How to Support the Caregivers



For nearly a decade, my devoted yet weary mom cared for my father, 24/7, until he passed at age 47. She simultaneously juggled an apartment crowded with kids and pets, cooked, cleaned, and did her best to navigate the confounding Veterans Administration (VA). She walked everywhere, except when she took three busses to get to the VA several towns away. It was the early 1970s, and support for caregivers was not part of our cultural consciousness.

This is a serious subject.  Many, if not most caregivers have families, jobs, outside commitments. Not to mention, the same need for a fulfilling and balanced life just as the rest of us. Beyond feeling for them, we often want to do something, to help out in some way. The challenge is that we often don’t know how.

Barry J. Jacobs, writing for the AARP notes that “not all help is helpful” and encourages us to think beyond dropping by with the well-intentioned casserole. “Logistical, financial and especially emotional support are vital to bolstering caregivers who are struggling with extended caregiving. But in order to make a genuine difference, these efforts need to be carefully tailored to the particular caregiver’s circumstances, personality and preferences.”

I know that my mom could have used a boatload of help. But the point of looking at yesterday is to gain insight into living better and doing better today. Here are several specific ways you can support a caregiver in your life. Be sure to tailor your help to their needs.

Be there ✤ Empathize with the caregiver’s situation. Offer support by saying something like, “I know that you have a lot on your plate and I am always here to listen.” Or, “Caregiving isn’t easy. Just know that I am a text or a call away. I mean it.” Don’t give advice unless it is asked for.

Ask for specific ways you can help  ✤ You might say, “I also want to be a pair of hands, so please tell me how I can be of help.” You may have to be persistent about this because the caregiver may just wave you off. If so, you might add “Let’s brainstorm together,” or “How about just one specific thing I can do right now for you?”

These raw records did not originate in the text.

[PET-OMat-S (machine-learned potential)] CdHfNSb (#156) (remark: without LO-TO splitting): highest zone-center phonon = 700 cm⁻¹
[SevenNet-0 (machine-learned potential)] SrPb3 (Pm-3m) (remark: without LO-TO splitting): highest zone-center phonon = 82 cm⁻¹
[PET-OMat-S (machine-learned potential)] RuCo₃Si₈ (#65) (remark: without LO-TO splitting): highest zone-center phonon = 346 cm⁻¹
[MACE-MPA-0 (machine-learned potential)] zinc silicon nitride (#160) (remark: without LO-TO splitting): highest zone-center phonon = 967 cm⁻¹
[r2SCAN] ordered Sc₀.₅Al₀.₅N (#123) (remark: doubtful; without LO-TO splitting): highest zone-center phonon = 655 cm⁻¹
[PBEsol] ordered HgSe₀.₈Te₀.₂ (#119), +1% axial strain in the [001] direction (remark: without LO-TO splitting): highest zone-center phonon = 162 cm⁻¹
[SevenNet-l3i5 (machine-learned potential)] LuSi₂TaO₈ (#119) (remark: without LO-TO splitting): highest zone-center phonon = 1031 cm⁻¹
[rev-vdW-DF2] cadmium chloride (#166) (remark: without LO-TO splitting): highest zone-center phonon = 223 cm⁻¹
[Stillinger-Weber (force field)] ordered HgSe₀.₂₅Te₀.₇₅ (#215), -2.4% axial strain in the [111] direction (remark: without LO-TO splitting): highest zone-center phonon = 200 cm⁻¹
[PBEsol] Ba2ZrTiO6 (Fm-3m), -0.8% biaxial strain in the (110) plane (remark: without LO-TO splitting): highest zone-center phonon = 792 cm⁻¹
[PBE] wurtzite zinc telluride, -2% axial strain in the [0001] direction (remark: without LO-TO splitting): highest zone-center phonon = 177 cm⁻¹; vs observed: unstrained ZnTe (zinc blende, F-43m): highest zone-centre phonon = 177 cm⁻¹ (single crystal, 300 K, off-resonance Raman)
[PW91] tin disulfide, two-dimensional crystal, +1.5% equibiaxial in-plane strain (remark: without LO-TO splitting): highest zone-center phonon = 338 cm⁻¹
[rigid-ion Morse (force field)] ordered Ca₀.₅Ba₀.₅ZrO₃ (#38) (remark: without LO-TO splitting): highest zone-center phonon = 892 cm⁻¹
[r2SCAN] arsenic selenide, two-dimensional crystal (remark: doubtful: it relaxed to a cell whose proportions differ from the given one's by over 8%; without LO-TO splitting): highest zone-center phonon = 291 cm⁻¹
[PBE] Ca₃SeTe₂ (#187) (remark: without LO-TO splitting): highest zone-center phonon = 247 cm⁻¹
[PBE] L10 titanium aluminide, at p = 9 GPa (remark: without LO-TO splitting): highest zone-center phonon = 344 cm⁻¹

DFT results

Task: estimate the DFT (PBEsol) result for a V_Ta (q = 0) center (site 2 of 2) in TiTa2Nb3C3 (R3, No. 146) (36-atom simulation cell, with respect to the elemental phases).
Answer: formation energy 5.43 eV

Q: What does HSE06 hybrid DFT give for a V_Mg (q = 0) center (site 4 of 7) in Mg14YSn (Amm2, No. 38) (32-atom simulation cell, with respect to the elemental phases) (remark: doubtful: it includes the strain energy of another functional's geometry)?
A: The formation energy is 0.96 eV.

Task: estimate the PET-OMat-S (machine-learned potential) result for a Ge_i (q = 0) center in Ge5Si2C (Cmm2, No. 35) (32-atom simulation cell, with respect to the elemental phases).
Answer: formation energy 1.84 eV

Task: estimate the MACE-MPA-0 (machine-learned potential) result for a V_Zn (q = 0) center (site 3 of 3) in MgCu4Zn3 (P4/mmm, No. 123) (32-atom simulation cell, with respect to the elemental phases).
Answer: formation energy 1.14 eV

Task: estimate the DFT (PBEsol) result for a neutral In-on-P antisite (site 4 of 4) in In8P4As3Sb (P3m1) (48-atom cell, from the pure elements) (remark: doubtful).
Answer: formation energy 1.91 eV

Task: estimate the MS-B86bl result for a H_i (q = 0) center in Rb2PdH6 (Fm-3m, No. 225) (36-atom simulation cell, with respect to the elemental phases) (remark: doubtful: it includes the strain energy of another functional's geometry).
Answer: formation energy 1.08 eV

Q: What does SevenNet-0+D3(BJ) (machine-learned potential) give for a neutral La vacancy in LaCuO3 (P21/c) (40-atom cell, from the pure elements)?
A: The formation energy is 11.12 eV.

Task: estimate the DFT (PBEsol) result for a V_N (q = 0) center (site 4 of 5) in In2B3N5 (Cm, No. 8) (30-atom simulation cell, with respect to the elemental phases).
Answer: formation energy 0.77 eV

Task: estimate the r2SCAN+SOC result for a V_Sb (q = 0) center (next to 4 Ga) in InGa5As3Sb3 (Pm, No. 6) (24-atom simulation cell, with respect to the elemental phases) (remark: doubtful: it includes the strain energy of another functional's geometry).
Answer: formation energy 2.86 eV

Q: What does PET-OMAD-S (machine-learned potential) give for a V_Se (q = 0) center (site 1 of 5) in NbW3Se5Te3 (P3m1, No. 156) (36-atom simulation cell, with respect to the elemental phases) (remark: doubtful: it includes the strain energy of another functional's geometry)?
A: The formation energy is 3.54 eV.

Q: What does r2SCAN meta-GGA give for a neutral Rh-on-V antisite (site 2 of 4) in V15Rh (Pm-3m) (32-atom cell, Rh-rich)?
A: The formation energy is -1.89 eV.

Q: What does r2SCAN+SOC give for a Ta_Nb (q = 0) center in Ta2NbW3 (Cmmm, No. 65) (36-atom simulation cell, with respect to the elemental phases) (remark: doubtful: it includes the strain energy of another functional's geometry)?
A: The formation energy is -0.14 eV.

First-principles data

Calculations on N substituting for O in a sheet of Tl2O (6.25% N) with DFT-PBEsol yield an electron affinity of 4.48 eV. Calculations on the (100) facet of rutile HfO2 [P42/mnm, No. 136] (9.7 Å film) with DFT-PBEsol yield an electron affinity of 3.73 eV. As measured, HfO2 (phase not stated) has an electron affinity of 2.5 eV.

[rigid-ion Morse (force field)] SnGeO4 (space group Pmn21), +2.25% [001]/[100] shear strain: strain energy Es = 1.977 meV atom⁻¹, shear stress τ = 2.643 GPa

First-principles data

compound & space group & method & result \\
\hline
Mg$_{8}$Pd$_{2}$Sn & Imm2 & r²SCAN & free-carrier plasma energy without interband screening 4.88 eV; lowest principal unscreened plasma frequency 4.39 eV; lowest plasmon energy 11.99 eV; −ε′/ε″ (633 nm) 0.50; solar absorptivity of the opaque material 29 %; daylight transmittance of a 10 nm film 18 % \\
Sn$_{8}$Bi & I4/mmm & r²SCAN & free-carrier plasma energy without interband screening 9.48 eV; lowest principal unscreened plasma frequency 8.99 eV; lowest plasmon energy 13.21 eV; −ε′/ε″ (633 nm) 1.8; solar absorptivity of the opaque material 13 %; daylight transmittance of a 10 nm film 12 % \\
VRhAu & Cmcm & r²SCAN & free-carrier plasma energy without interband screening 4.55 eV; lowest principal unscreened plasma frequency 3.06 eV; lowest plasmon energy 10.42 eV; solar absorptivity of the opaque material 38 %; daylight transmittance of a 10 nm film 12 %; bandwidth of hyperbolic dispersion 0.00 eV \\
PdIn6Bi2 & P-62m & r2SCAN+rVV10 & free-carrier plasma energy without interband screening 5.26 eV; lowest principal unscreened plasma frequency 4.96 eV; lowest plasmon energy 11.87 eV; −ε′/ε″ (633 nm) 0.71; solar absorptivity of the opaque material 23 %; daylight transmittance of a 10 nm film 13 % \\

First-principles data

Task: estimate the r²SCAN result for Cu_Nb in Nb₂SrBa₃O₉ (space group P3̄m1) (1 out of 4).
Answer: unit cell dimension a 5.909 Å, length of lattice vector c 7.505 Å, doped-site bond distance d_avg, averaged over the 3 nearest neighbours 1.848 Å and change in average atomic volume -3.591 %

Q: What does r²SCAN give for Mo₄V (space group R3̄m)?
A: The unit cell dimension a is 4.405 Å, the length of lattice vector c is 13.50 Å, the mass per unit volume is 9.544 g cm⁻³, the average nearest-neighbor distance is 2.684 Å and the closest atom–atom distance is 2.681 Å.

Task: estimate the r²SCAN result for Pb_In (next to 3 As and 1 P) in Ga₂In₄PAs₅ (space group C2) (1 out of 12).
Answer: unit cell dimension a 5.935 Å, lattice parameter b 17.96 Å, length of lattice vector c 5.941 Å, doped-site bond distance d_avg, averaged over the 4 nearest neighbours 2.743 Å and change in average atomic volume 1.455 %

Task: estimate the HSE06 result for P substituting for O (site 1 of 3) in titanite-type CaGe2O5 (space group C2/c) (1 in 20).
Answer: unit cell dimension a 6.651 Å, lattice parameter b 8.932 Å, length of lattice vector c 7.184 Å, doped-site bond distance d_avg, averaged over the 2 nearest neighbours 2.247 Å and change in average atomic volume 5.681 %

Offer to help in specific ways The more you know about the caregiver’s situation, the easier it will be to suggest concrete actions you can take to lighten their load. “Let me   take that bedding over to the laundromat for you. I know you haven’t had the time and it gives me some reading time.” Substitute “cut the grass,” “walk Fido,” “do the food shopping” or some other task.

Help them to build a support team  ✤ Offer to help them create a short list of people who might help in a variety of ways. This strategy can be very effective when family and close friends live nearby. Just engaging in this thought process can make the caregiver feel less alone.

Encourage them to take a break  ✤ Many caregivers have lost the time and “freedom” to do the small things for themselves that translate into meaningful self -care. Whether it’s perusing the garden center, getting her nails done, or going to a yoga class, that break from the hands-on work of caregiving can be priceless.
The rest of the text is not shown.